**Task requirements:** The entries below contain a line with "## BaCuPtZn (R3m)" and a line with "vdW-DF-cx results". Quote exactly those two lines and all lines between them.

═══ Data for review ═══

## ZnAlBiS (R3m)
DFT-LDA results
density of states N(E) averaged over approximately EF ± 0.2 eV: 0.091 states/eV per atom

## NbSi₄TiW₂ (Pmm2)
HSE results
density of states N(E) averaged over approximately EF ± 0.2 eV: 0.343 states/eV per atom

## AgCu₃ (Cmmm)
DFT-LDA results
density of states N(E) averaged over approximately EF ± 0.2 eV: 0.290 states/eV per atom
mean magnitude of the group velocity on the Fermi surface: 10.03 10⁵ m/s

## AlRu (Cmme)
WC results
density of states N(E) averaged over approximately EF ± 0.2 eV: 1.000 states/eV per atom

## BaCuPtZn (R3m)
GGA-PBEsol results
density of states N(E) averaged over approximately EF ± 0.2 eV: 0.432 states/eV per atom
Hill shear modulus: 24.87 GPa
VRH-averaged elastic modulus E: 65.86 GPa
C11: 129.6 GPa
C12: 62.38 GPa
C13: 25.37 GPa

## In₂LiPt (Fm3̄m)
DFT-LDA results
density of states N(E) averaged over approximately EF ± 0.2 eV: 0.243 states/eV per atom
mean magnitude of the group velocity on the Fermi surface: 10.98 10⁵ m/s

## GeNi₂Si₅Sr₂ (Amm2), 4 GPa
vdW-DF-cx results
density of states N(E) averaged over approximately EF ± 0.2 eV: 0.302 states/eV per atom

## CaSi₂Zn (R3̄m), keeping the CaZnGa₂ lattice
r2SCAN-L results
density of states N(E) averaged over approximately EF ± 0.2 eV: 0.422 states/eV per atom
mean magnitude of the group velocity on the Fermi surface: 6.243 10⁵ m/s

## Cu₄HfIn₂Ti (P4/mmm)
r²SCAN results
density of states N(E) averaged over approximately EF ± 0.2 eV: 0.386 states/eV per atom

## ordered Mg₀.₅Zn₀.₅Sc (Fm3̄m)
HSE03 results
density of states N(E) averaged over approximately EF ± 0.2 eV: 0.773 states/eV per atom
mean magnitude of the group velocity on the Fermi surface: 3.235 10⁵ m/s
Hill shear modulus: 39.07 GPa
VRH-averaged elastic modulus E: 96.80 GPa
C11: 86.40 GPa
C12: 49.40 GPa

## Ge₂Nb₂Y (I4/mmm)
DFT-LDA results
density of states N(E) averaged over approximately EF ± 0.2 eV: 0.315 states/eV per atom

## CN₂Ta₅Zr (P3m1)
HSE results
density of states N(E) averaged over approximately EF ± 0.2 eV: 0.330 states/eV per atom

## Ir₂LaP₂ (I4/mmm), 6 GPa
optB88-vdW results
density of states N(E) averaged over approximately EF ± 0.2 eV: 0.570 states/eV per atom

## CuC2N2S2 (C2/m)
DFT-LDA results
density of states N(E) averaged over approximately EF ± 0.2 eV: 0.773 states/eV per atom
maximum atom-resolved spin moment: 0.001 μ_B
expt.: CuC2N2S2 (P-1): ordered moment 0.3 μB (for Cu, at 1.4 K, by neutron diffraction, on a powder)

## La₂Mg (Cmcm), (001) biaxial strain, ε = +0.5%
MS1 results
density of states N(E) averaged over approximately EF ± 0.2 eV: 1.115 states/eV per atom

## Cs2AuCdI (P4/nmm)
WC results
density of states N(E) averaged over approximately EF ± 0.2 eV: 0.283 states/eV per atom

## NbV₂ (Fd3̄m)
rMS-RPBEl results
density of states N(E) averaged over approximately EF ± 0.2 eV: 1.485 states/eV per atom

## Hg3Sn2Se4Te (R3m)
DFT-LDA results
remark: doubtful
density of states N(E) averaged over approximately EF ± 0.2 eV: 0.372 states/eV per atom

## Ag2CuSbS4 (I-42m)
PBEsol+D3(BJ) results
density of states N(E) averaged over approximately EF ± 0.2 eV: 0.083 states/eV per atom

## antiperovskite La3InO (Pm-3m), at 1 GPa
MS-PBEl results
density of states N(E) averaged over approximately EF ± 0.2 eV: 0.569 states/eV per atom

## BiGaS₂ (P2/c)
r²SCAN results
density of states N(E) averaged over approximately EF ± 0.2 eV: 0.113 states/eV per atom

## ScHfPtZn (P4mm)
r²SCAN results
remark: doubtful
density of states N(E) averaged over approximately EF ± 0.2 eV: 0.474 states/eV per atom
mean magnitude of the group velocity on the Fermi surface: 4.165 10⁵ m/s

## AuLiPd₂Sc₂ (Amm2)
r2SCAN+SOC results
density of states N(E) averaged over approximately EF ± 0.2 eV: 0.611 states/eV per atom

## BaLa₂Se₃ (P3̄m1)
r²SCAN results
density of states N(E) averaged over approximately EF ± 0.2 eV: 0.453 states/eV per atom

═══

**Answer for the task:**
## BaCuPtZn (R3m)
GGA-PBEsol results
density of states N(E) averaged over approximately EF ± 0.2 eV: 0.432 states/eV per atom
Hill shear modulus: 24.87 GPa
VRH-averaged elastic modulus E: 65.86 GPa
C11: 129.6 GPa
C12: 62.38 GPa
C13: 25.37 GPa

## In₂LiPt (Fm3̄m)
DFT-LDA results
density of states N(E) averaged over approximately EF ± 0.2 eV: 0.243 states/eV per atom
mean magnitude of the group velocity on the Fermi surface: 10.98 10⁵ m/s

## GeNi₂Si₅Sr₂ (Amm2), 4 GPa
vdW-DF-cx results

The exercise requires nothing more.